Wednesday, February 13, 2008

Iraqi Parliament Passes Another Important Benchmark

(Via Captain's Quarters; Yahoo! News has the story.)

See for yourself:

Iraq's parliament on Wednesday passed three key pieces of legislation that set a date for provincial elections, allot $48 billion for 2008 spending, and provide limited amnesty to detainees in Iraqi custody.

The three measures were bundled together for one vote to satisfy the demands of minority Kurds who feared they might be double-crossed on their stand that the budget allot 17 percent to their semiautonomous regional government in the north.

The vote came a day after the Sunni speaker of the fragmented parliament, Mahmoud al-Mashhadani, threatened to disband the legislature, saying it was so riddled with distrust it appeared unable to adopt legislation.

So, the second of eighteen benchmarks is away.

There are two points that strike me here. First, listen to the Iraqi lawmakers; they don't sound like feuding warlords, but like American lawmakers trying to represent their constituents, drawing lines, but coming to compromises that everyone can find acceptable. Even the Sadrist parliamentarians, a little more than ten percent of MPs, although they walked out for the debate for the Kurdish funding, came back for the second debate and the vote. No calls for blood and violence.

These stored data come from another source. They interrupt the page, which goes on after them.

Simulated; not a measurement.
{"formula": "C8H8F6N2O4S2", "space_group": "Cc", "property": "effective masses", "method": {"name": "r²SCAN+rVV10 without spin–orbit coupling or phonons, as the bare bands' conductivity masses, averaged over each edge's carriers at 300 K", "program": "The DFT code and BoltzTraP2 26.3.1"}, "notes": ["A carrier's mass is the harmonic mean over directions.", "The distance to the next band is the least at one k-point, among the states within 0.1 eV of the edge.", "A density-of-states mass gives the effective density of states at 300 K, and can lie under the conductivity mass where a band isn't parabolic.", "Values are capped at 50 mₑ. A heavier mass is only rough, and the interpolation's noise can make it far too light.", "Coordinates of k are in the reciprocal axes of the conventional cell.", "The remaining notes are on the crystal's structure and ground state.", "In a crystal of molecules, the gap in r²SCAN+rVV10 was typically 35 to 45% narrower than by G₀W₀ in our tests."], "values": {"electron_mass_mₑ": 5.4, "electron_masses_by_direction_mₑ": {"along c": 1.9, "normal to the bc plane": "over 50", "along b": "over 50"}, "electron_density_of_states_mass_mₑ": 9.4, "effective_density_of_conduction_states_at_300_K_per_cm3": 7.2e+20, "conduction_bottom_at": "Γ", "distance_to_the_next_conduction_band_eV": 0.19, "hole_mass_mₑ": 25, "hole_masses_by_direction_mₑ": {"along b": 17, "at 17° from c": 24, "at 17° from the normal to the bc plane": "over 50"}, "hole_density_of_states_mass_mₑ": 15, "effective_density_of_valence_states_at_300_K_per_cm3": 1.5e+21, "valence_top_at": "near k = (0, 0.37, 0)", "distance_to_the_next_valence_band_eV": 0.0}, "structure": {"cell": {"a": 14.478, "b": 10.241, "c": 9.815, "beta": 117.72}, "sites": [["C", "4a", 0, 0.0064, 0], ["C", "4a", 0.0626, 0.1532, 0.1848], ["C", "4a", 0.0887, 0.1957, 0.6416], ["C", "4a", 0.1058, 0.036, 0.2468], ["C", "4a", 0.2007, 0.2285, 0.7437], ["C", "4a", 0.2048, 0.4533, 0.917], ["C", "4a", 0.3591, 0.0678, 0.7289], ["C", "4a", 0.4349, 0.2688, 0.4195], ["H", "4a", 0.0395, 0.2421, 0.6841], ["H", "4a", 0.0629, 0.2297, 0.5243], ["H", "4a", 0.0744, 0.2486, 0.2358], ["H", "4a", 0.1623, 0.0099, 0.3617], ["H", "4a", 0.3681, 0.2415, 0.436], ["H", "4a", 0.4079, 0.3078, 0.3041], ["H", "4a", 0.4552, 0.4596, 0.8902], ["H", "4a", 0.4844, 0.1843, 0.4348], ["O", "4a", 0.1652, 0.2208, 0.9748], ["O", "4a", 0.2277, 0.2121, 0.5068], ["O", "4a", 0.3475, 0.2718, 0.0229], ["O", "4a", 0.3694, 0.3191, 0.7382], ["N", "4a", 0.0659, 0.0539, 0.6294], ["N", "4a", 0.4966, 0.3678, 0.5314], ["S", "4a", 0.2363, 0.2764, 0.9253], ["S", "4a", 0.2859, 0.2251, 0.6721], ["F", "4a", 0.1076, 0.4759, 0.8057], ["F", "4a", 0.2103, 0.4897, 0.0511], ["F", "4a", 0.2703, 0.4743, 0.3886], ["F", "4a", 0.2947, 0.0329, 0.2021], ["F", "4a", 0.4294, 0.0674, 0.8774], ["F", "4a", 0.409, 0.0523, 0.6443]], "relaxed_in": "r²SCAN+rVV10", "starting_structure": "a measured one from the Crystallography Open Database"}, "ground_state": {"method": "r²SCAN+rVV10", "program": "dft", "energy_above_hull_meV_per_atom": 326, "magnetic_order": "none"}, "notes_on_the_results": {"notes": ["The conduction band comes within 0.02 eV of its bottom at a point near k = (0, 0.37, 0) too.", "Electrons, whose edge lies at Γ: 1.85 mₑ along c, 120 normal to the bc plane and 140 along b, with a harmonic mean of 5.40. Their band comes within 0.02 eV of that edge at a point near k = (0, 0.37, 0), where the gap counts as direct. Their density-of-states mass, with all bands and valleys, is 9.35 mₑ. At the edge's own wavevector, the next band lies 0.50 eV higher. Among the states within 0.1 eV of the edge, that vertical distance falls to about 0.19 eV.", "Holes, whose edge lies at a point near k = (0, 0.37, 0): 17.3 mₑ along b, 23.5 at 17° from c and 54 at 17° from the normal to the bc plane, with a harmonic mean of 25.3. Their density-of-states mass, with all bands and valleys, is 15.3 mₑ. At the edge's own wavevector, the next band lies 0.09 eV lower. Among the states within 0.1 eV of the edge, that vertical distance falls to zero.", "The remaining notes are on the crystal's structure and ground state.", "Its volume ends 5% smaller than in the measured structure from which it began. The calculation leaves out thermal and zero-point expansion."], "on_the_method": {"known_error": "We have no test on crystals of molecules or on bands as narrow as its electrons' and holes', whose masses depend strongly on the functional, and whose real carriers often hop as small polarons."}}, "run_times": {"this_property": ["r²SCAN+rVV10 single point with band energies, 6 runs (60 atoms, 18 k-points): from 20 s (bands at 1 k-point) to 4.5 min (bands at 320 k-points) on 16 vCPUs (Intel Xeon), summing to 15 min.", "BoltzTraP2, band interpolation and Boltzmann transport (60 atoms, 6 bands, 359 irreducible k-points): 3 s on 4 vCPUs (AMD EPYC).", "Together these used 4.0 vCPU-hours."]}}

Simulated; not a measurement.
{"property": "energy of slip along a plane", "host": "Au", "host_structure": "fcc", "slip": "slip by 1/6[1 1 -2] on (1 1 1), beside an intrinsic fault, as in twinning", "series": ["The slip by 1/6[1 1 -2] on (1 1 1), beside an intrinsic fault, as in twinning in fcc crystals", "Slip in fcc Au"], "definition": "It's the generalised stacking-fault energy: the excess over the perfect crystal, for each unit of area, as the crystal above a plane slips on that below. Its highest value is the unstable fault energy, and isn't a dislocation's Peierls barrier. On the straight path the atoms and the cell relax only along the normal. No atom relaxes along the vector, and the plane keeps its smallest cell, so a lower route may exist.", "method": "r²SCAN, with plane waves and PAW, in a leaning periodic cell of 9 atoms with no vacuum, and one slip plane in its 21 Å. The learned potential PET-MAD mapped 77 shifts, up to 0.6 Å to either side of the straight path. It found no route over 4% lower, and r²SCAN's top fell by under 2% when it was shaken and freed sideways. The plane waves faded out smoothly about a cutoff of 420 eV, with Gaussian smearing of 0.2 eV, and energies are taken to zero width. It was relaxed on 16×16×2 (generalised) k-points, and its energy is on 29×29×4 (generalised). The DFT code's search for lower electronic states ran on each final structure, and included magnetic ones. PBEsol, RPBE and LDA repeated the highest points and the end as single points on r²SCAN's structures, at 330, 330 and 330 eV. The structures were scaled by 0.990 for PBEsol, 1.018 for RPBE and 0.981 for LDA, which brings the pure host to that functional's own volume. There is no spin–orbit coupling, and no vibration or temperature. Neighbours are listed out to 3.56 Å, or to 1.22 times the nearest one's distance if that is more.", "known_errors": "The energy of slip hasn't been checked against measurements. Cells half as long again moved six curves' tops by 0.3% on average. A search on a wider grid, with about four times the points, found no lower unbroken path for any of 20 curves drawn at random. A stable fault at a curve's end is good to about 5 mJ/m² or 3%. A metal's expansion can be 0.05 Å off, as it's relaxed on the coarser mesh.", "geometry_r2SCAN": {"vector_in_the_printed_cells_ang": [1.458, 0.842, 0.0], "its_length_ang": 1.684, "gap_between_the_atomic_planes_ang": 2.381}, "straight_path": {"highest_energy_mJ_per_m2": {"r2SCAN": 90.4, "PBEsol": 106, "RPBE": 77.8, "LDA": 107}, "agreement": "The methods agree on the sign. They span 29.2, or 31% of their mean size.", "its_share_of_the_vector": 0.5, "steepest_slope_r2SCAN_GPa": 1.11, "curve_r2SCAN": {"share_of_the_vector": [0.0, 0.1, 0.2, 0.3, 0.4, 0.5, 0.6, 0.7, 0.8, 0.9, 1.0], "energy_mJ_per_m2": [31.0, 41.0, 58.9, 75.6, 86.6, 90.4, 86.7, 75.7, 58.9, 41.0, 31.4], "restoring_stress_GPa": [0.0, 0.92, 1.09, 0.84, 0.44, 0.0, -0.43, -0.83, -1.09, -0.92, 0.0], "expansion_along_the_normal_ang": [0.04, 0.06, 0.08, 0.1, 0.11, 0.12, 0.11, 0.1, 0.08, 0.06, 0.04], "shortest_distance_across_the_plane_ang": ["Au–Au 2.93", "Au–Au 2.89", "Au–Au 2.87", "Au–Au 2.86", "Au–Au 2.86", "Au–Au 2.86", "Au–Au 2.86", "Au–Au 2.86", "Au–Au 2.87", "Au–Au 2.89", "Au–Au 2.93"]}, "at_the_highest_point_r2SCAN": {"on_the_coarser_mesh_mJ_per_m2": 106, "nearest_inequivalent_atoms": [{"element": "Au", "height_ang": -3.63, "neighbours_ang": "6 Au at 2.916, 3 Au at 2.926, 3 Au at 2.934", "bader_charge_e": 0.0}, {"element": "Au", "height_ang": -1.23, "neighbours_ang": "2 Au at 2.855, 6 Au at 2.916, 3 Au at 2.934, 2 Au at 3.522", "bader_charge_e": 0.0}, {"element": "Au", "height_ang": 1.23, "neighbours_ang": "2 Au at 2.855, 6 Au at 2.916, 3 Au at 2.924, 2 Au at 3.522", "bader_charge_e": 0.0}, {"element": "Au", "height_ang": 3.62, "neighbours_ang": "9 Au at 2.916, 3 Au at 2.924", "bader_charge_e": 0.0}], "cell_ang": [[2.916, 0.0, 0.0], [1.458, 2.526, 0.0], [-0.729, 1.263, 21.549]], "atoms_ang": ["Au 1.458 0.842 1.122", "Au 2.916 1.684 3.503", "Au 1.458 2.526 5.897", "Au 2.916 1.684 8.299", "Au 2.187 2.947 10.754", "Au 2.187 1.263 13.144", "Au 0.729 2.105 15.526", "Au 2.187 2.947 17.908", "Au 2.187 1.263 20.289"]}}, "energy_at_the_straight_path's_end_mJ_per_m2": {"r2SCAN": 31.4, "PBEsol": 33.2, "RPBE": 25.4, "LDA": 33.6}, "perfect_crystal_r2SCAN": {"space_group": "Fm-3m (225)", "unstrained_cell_to_which_the_indices_refer": {"a_ang": 4.124, "b_ang": 4.124, "c_ang": 4.124, "alpha": 90.0, "beta": 90.0, "gamma": 90.0}, "bulk_modulus_at_fixed_shape_and_sites_GPa": 154, "atoms": [{"element": "Au", "neighbours_ang": "12 Au at 2.916", "bader_charge_e": 0.0}]}, "run_times": ["r²SCAN relaxation of the perfect crystal, in the DFT code (1 atoms): 12 s on 8 vCPUs (AMD EPYC).", "a search of paths of slip on the learned potential PET-MAD (5 atoms): 14 s on 16 vCPUs (AMD EPYC).", "r²SCAN single points of the perfect crystal, in the DFT code (9 atoms): 117 s on 8 vCPUs (AMD EPYC).", "r²SCAN relaxations and single points along a slip, in the DFT code, 2 runs (9 atoms): 874 to 1,375 s each on 16 vCPUs (AMD EPYC, Intel Xeon).", "PBEsol search for the perfect crystal's volume, in the DFT code (1 atoms): 5 s on 8 vCPUs (AMD EPYC).", "PBEsol single points on r²SCAN's structures, in the DFT code (9 atoms): 185 s on 16 vCPUs (Intel Xeon).", "RPBE search for the perfect crystal's volume, in the DFT code (1 atoms): 5 s on 8 vCPUs (AMD EPYC).", "RPBE single points on r²SCAN's structures, in the DFT code (9 atoms): 178 s on 16 vCPUs (Intel Xeon).", "LDA search for the perfect crystal's volume, in the DFT code (1 atoms): 4 s on 8 vCPUs (AMD EPYC).", "LDA single points on r²SCAN's structures, in the DFT code (9 atoms): 163 s on 16 vCPUs (Intel Xeon)."]}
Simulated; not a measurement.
{"formula": "La4MgGa", "space_group": "Pm", "property": "electric field gradients and quadrupole couplings", "method": {"name": "r²SCAN", "program": "dft", "known_error": "In our tests on 74 crystals, none a known magnet or with a U, 83 quadrupole couplings lay typically 10% from the measured ones, but small ones can be far off, and in four salts with nearly degenerate d orbitals Fe's Mössbauer splittings were mostly 1.6 to 3 times too large."}, "notes": ["The gradients are for atoms at rest. Vzz is the tensor's principal value of largest size. A coupling is the size of eQVzz/h, for the isotope's tabulated quadrupole moment Q (Stone, IAEA, INDC(NDS)-0833, 2021). A site's number counts its element's sites in the structure's order.", "The gradients are those of the magnetic state, whose order, uneven filling of the orbitals or slight distortion can give a site a gradient or an asymmetry that the structure's symmetry forbids. Where it makes a site's atoms differ, the largest is given. An NQR line leaves out the hyperfine field of that order, which would split it."], "caution": "Some of these results are doubtful; see the notes after them.", "values": {"sites": {"La1": {"Vzz_1e21_V_per_m2": 11.1, "asymmetry": 0.26, "isotope": "139La", "quadrupole_coupling_size_MHz": 55.4, "highest_NQR_line_MHz": 11.8}, "La2": {"Vzz_1e21_V_per_m2": -5.21, "asymmetry": 0.8, "isotope": "139La", "quadrupole_coupling_size_MHz": 25.9, "highest_NQR_line_MHz": 5.18}, "La3": {"Vzz_1e21_V_per_m2": 8.14, "asymmetry": 0.87, "isotope": "139La", "quadrupole_coupling_size_MHz": 40.6, "highest_NQR_line_MHz": 7.98}, "La4": {"Vzz_1e21_V_per_m2": -16.3, "asymmetry": 0.69, "isotope": "139La", "quadrupole_coupling_size_MHz": 81.0, "highest_NQR_line_MHz": 16.5}, "Mg": {"Vzz_1e21_V_per_m2": 0.71, "asymmetry": 0.89, "isotope": "25Mg", "quadrupole_coupling_size_MHz": 3.42, "highest_NQR_line_MHz": 0.92}, "Ga": {"Vzz_1e21_V_per_m2": 6.86, "asymmetry": 0.07, "Vzz_axis": "at 50° to its shortest bond (to La)", "isotope": "69Ga", "quadrupole_coupling_size_MHz": 28.4, "highest_NQR_line_MHz": 14.2}}}, "structure": {"cell": {"a": 3.768, "b": 5.506, "c": 8.887, "beta": 99.46}, "sites": [["La", "1a", 0, 0, 0], ["La", "1a", 0.3212, 0, 0.691], ["La", "1b", 0.1764, 0.5, 0.2253], ["La", "1b", 0.906, 0.5, 0.6159], ["Mg", "1a", 0.6873, 0, 0.359], ["Ga", "1b", 0.5207, 0.5, 0.9158]], "relaxed_in": "r²SCAN", "starting_structure": "a calculated one from the Alexandria database"}, "ground_state": {"method": "r²SCAN", "program": "dft", "energy_above_hull_meV_per_atom": 84, "magnetic_order": "ferromagnetic", "kind_of_order_is_decided_in_this_method": false}, "notes_on_the_results": {"notes": ["By Löwdin's projections, Ga's p orbital along the axis of Vzz holds 0.63 electrons, and the two across it 0.79 each on average. These counts move charge from anions to cations, so they compare only between sites with like neighbours, and to about 0.03 electron. In our tests an imbalance of under 0.2 electron followed the gradient poorly.", "At La1, La2, La3, La4 and Mg, a coarser mesh of k-points may change the gradient by up to a quarter, or by 0.04 × 10²¹ V/m² where it is small.", "Where the asymmetry is near 1, Vzz's sign and axis say little.", "The remaining notes are on the crystal's structure and ground state.", "Started from a learned potential's guess instead, DFT relaxes the crystal into another form, with space group Amm2 and 32.04 Å³ per atom, which is 31 meV per atom lower, and which the energy above the hull doesn't count.", "The magnetic order is undecided, since a rougher run with opposed spins, which are slight within the atomic spheres, ended near or below parallel spins and wasn't followed up. DFT often gives a metal weak moments that the real one lacks, so this one's may not be real."]}, "run_times": {"this_property": ["r²SCAN single point with electric field gradients, 2 runs (6 atoms, spin-polarised): 90 s (1,008 k-points) and 4.3 min (2,160 k-points) on 16 vCPUs (AMD EPYC).", "r²SCAN single point (6 atoms, 528 k-points, spin-polarised): 83 s on 16 vCPUs (AMD EPYC).", "Together these used 1.9 vCPU-hours."]}}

Second, when you consider the history of the region and the hatreds that exist between all three groups, this sort of progress is incredible. Two major benchmarks passed in a period of only a few months! And the progress is even more remarkable at the local level, as Sunni and Shi'a coexist peacefully--for the most part--as neighbors and even welcome back Christian refugees from earlier in the war by helping to rebuild and clean up their churches. Iraq is already a more tolerant nation than almost any surrounding it.

Yahoo! News puts as gloomy a spin on the story as it can, but this can only be seen as remarkable progress for the surge, our troops, and the President's plan to fight global jihadism.